One of my pet peeves is a disorganized project and inconsistency in how data are organized. For every project, whether it is an evaluation research or assessment project, I start developing a data codebook before I even begin data collection. When I take on a new project from an evaluation or assessment client, I first ask for their codebook or if they don’t have one then I create it for them. Why is this so important, you ask? Think of your codebook as your organizational tool and project history all rolled into one document. It contains everything about your project and greatly aids in getting everyone on your team organized and on the same page. Your clients (and your future self) will greatly appreciate this too!
Your data codebook is a living document, it changes throughout the life of a project as you add new data, modify data, and make decisions throughout the course of the project. Not having a data codebook can lead to confusion and increase the chances of someone on your team making a mistake when analyzing data and disseminating information to your clients. Sadly, I have sat through presentations where a client points out a mistake or has a question about the data that can’t be answered by the evaluation team because they don’t have a record of what was done. Clients are never happy when this happens!

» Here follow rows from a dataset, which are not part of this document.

DFT results

With GGA-PBEsol, we obtain for Nb$_\text{V}$ in L12 Rh$_{3}$V (1 of 8 replaced) a substitution energy of -0.48 eV.

With HSE, we obtain for Ca$_\text{Sr}$ in AgSrSi (space group P6$_{3}$/mmc, No. 194) (1 of 8 replaced) a substitution energy of 0.13 eV.

Calculations on Pb$_\text{Cu}$ in InCuGe$_{2}$O$_{6}$ (space group R3, No. 146) (1 of 4 replaced) with HSE (remark: doubtful: it includes the strain energy of another functional's geometry) yield a substitution energy of 1.20 eV.

Calculations on Au$_\text{Zn}$ in ZnCd$_{3}$O$_{4}$ (space group Pmn2$_{1}$, No. 31) (1 of 4 replaced) with r²SCAN (remark: doubtful: it includes the strain energy of another functional's geometry) yield a substitution energy of 4.52 eV.

With GGA-PBEsol, we obtain for Bi$_\text{As}$ in NiNbBaAs$_{2}$ (space group I$\bar{4}$m2, No. 119) (1 of 10 replaced) a substitution energy of 1.61 eV.

With r²SCAN, we obtain for Mg$_\text{In}$ (6-fold site) in InAgNi$_{2}$ (space group P$\bar{3}$m1, No. 164) (1 of 9 replaced) a substitution energy of 0.42 eV.

With MACE-MPA-0 (machine-learned potential), we obtain for Ni substituting for Au in LaAu2Ge2 (space group I4/mmm) (1 in 10) a substitution energy of -0.15 eV.

With HSE, we obtain for La$_\text{Sr}$ (site 1 of 2) in CrSr$_{2}$N$_{3}$ (space group P$\bar{1}$, No. 2) (1 of 12 replaced) (remark: doubtful: it includes the strain energy of another functional's geometry) a substitution energy of -0.36 eV.

Calculations on Ga$_\text{Al}$ in Al$_{2}$PtHf$_{2}$ (space group P4/mbm, No. 127) (1 of 16 replaced) with HSE yield a substitution energy of -0.06 eV.

Calculations on V substituting for Hf in Mg2HfSnO6 (space group R3) (1 in 4) with r2SCAN-L (remark: doubtful: it includes the strain energy of another functional's geometry) yield a substitution energy of 4.07 eV.

Calculations on Lu substituting for Nb in Nb3Ir (space group Pm-3n) (1 in 24) with SevenNet-0 (machine-learned potential) yield a substitution energy of 0.58 eV.

Calculations on Br$_\text{Te}$ (site 6 of 7) in Hg$_{6}$CdTe$_{7}$ (space group Cm, No. 8) (1 of 21 replaced) with PET-OMat-S (machine-learned potential) yield a substitution energy of -0.52 eV.

Calculations on Sb$_\text{Pb}$ (site 3 of 4) in SnPb$_{4}$Se$_{2}$Te$_{3}$ (space group Fmm2, No. 42) (1 of 12 replaced) with GAM (remark: doubtful) yield a substitution energy of 1.53 eV.

Calculations on Zr substituting for Ca (next to 8 In, 3 Pt and 2 Sn) in Ca2Pt2In3Sn (space group Cm) (1 in 8) with vdW-DF3-opt2 (remark: doubtful: it includes the strain energy of another functional's geometry) yield a substitution energy of 1.12 eV.

Calculations on Hf substituting for Ta in ScTaFe4 (space group F-43m) (1 in 4) with AM05 (remark: doubtful: it includes the strain energy of another functional's geometry) yield a substitution energy of -0.48 eV.

With HSE, we obtain for Zn$_\text{Sn}$ (site 4 of 4) in Sn$_{3}$InAu$_{2}$ (space group P$\bar{6}$m2, No. 187) (1 of 18 replaced) (remark: doubtful: it includes the strain energy of another functional's geometry) a substitution energy of 0.22 eV.

Calculations on Zr$_\text{Ta}$ in Ta$_{2}$Ba$_{3}$O$_{8}$ (space group R$\bar{3}$m, No. 166) (1 of 4 replaced) with GGA-PBEsol yield a substitution energy of 2.51 eV.

Calculations on Cu$_\text{Au}$ in Au$_{2}$NiSc$_{3}$ (space group P4/mmm, No. 123) (1 of 8 replaced) with BEEF-vdW (remark: doubtful: it includes the strain energy of another functional's geometry) yield a substitution energy of 0.92 eV.

With HSE, we obtain for P$_\text{S}$ (site 4 of 8) in WNbTa$_{2}$S$_{8}$ (space group P3m1, No. 156) (1 of 32 replaced) (remark: doubtful: it includes the strain energy of another functional's geometry) a substitution energy of 2.03 eV.

With HSE, we obtain for In substituting for Zn (site 3 of 3) in MgZn3Se3Te (space group R3m) (1 in 12) (remark: doubtful: it includes the strain energy of another functional's geometry) a substitution energy of 1.80 eV.

Calculations on Sn$_\text{Ta}$ in TaCoBa$_{2}$O$_{6}$ (space group Fm$\bar{3}$m, No. 225) (1 of 4 replaced) with GGA-PBEsol yield a substitution energy of 6.17 eV.

Calculations on Ta$_\text{Ti}$ in Mo$_{2}$TiSi$_{2}$C$_{5}$ (space group R3m, No. 160) (1 of 4 replaced) with vdW-DF-cx (remark: doubtful: it includes the strain energy of another functional's geometry) yield a substitution energy of 0.41 eV.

What is in a Data Codebook?
I usually include the following 9 things in my data codebooks:
- Name of the Evaluation Project
- Variable Names
- Variable Labels
- Value Labels
- Newly Created/Modified Variables (and how you created/modified these)
- Citations for Scales and Sources of Data for the Project
- Reliability of any Composite Items
- List of Datasets and Sample Size for Each
- Project Diary/Notebook
I typically put the first 7 in one table, which I create in Microsoft Word. You can also create your codebook using Excel or any other analysis software package (e.g, SPSS, R). This first table provides details about all of the data for a project. As I make any changes to the datasets, I add any new variables that I create to this table and write up my decision making for any changes in the project diary/notebook section of my codebook.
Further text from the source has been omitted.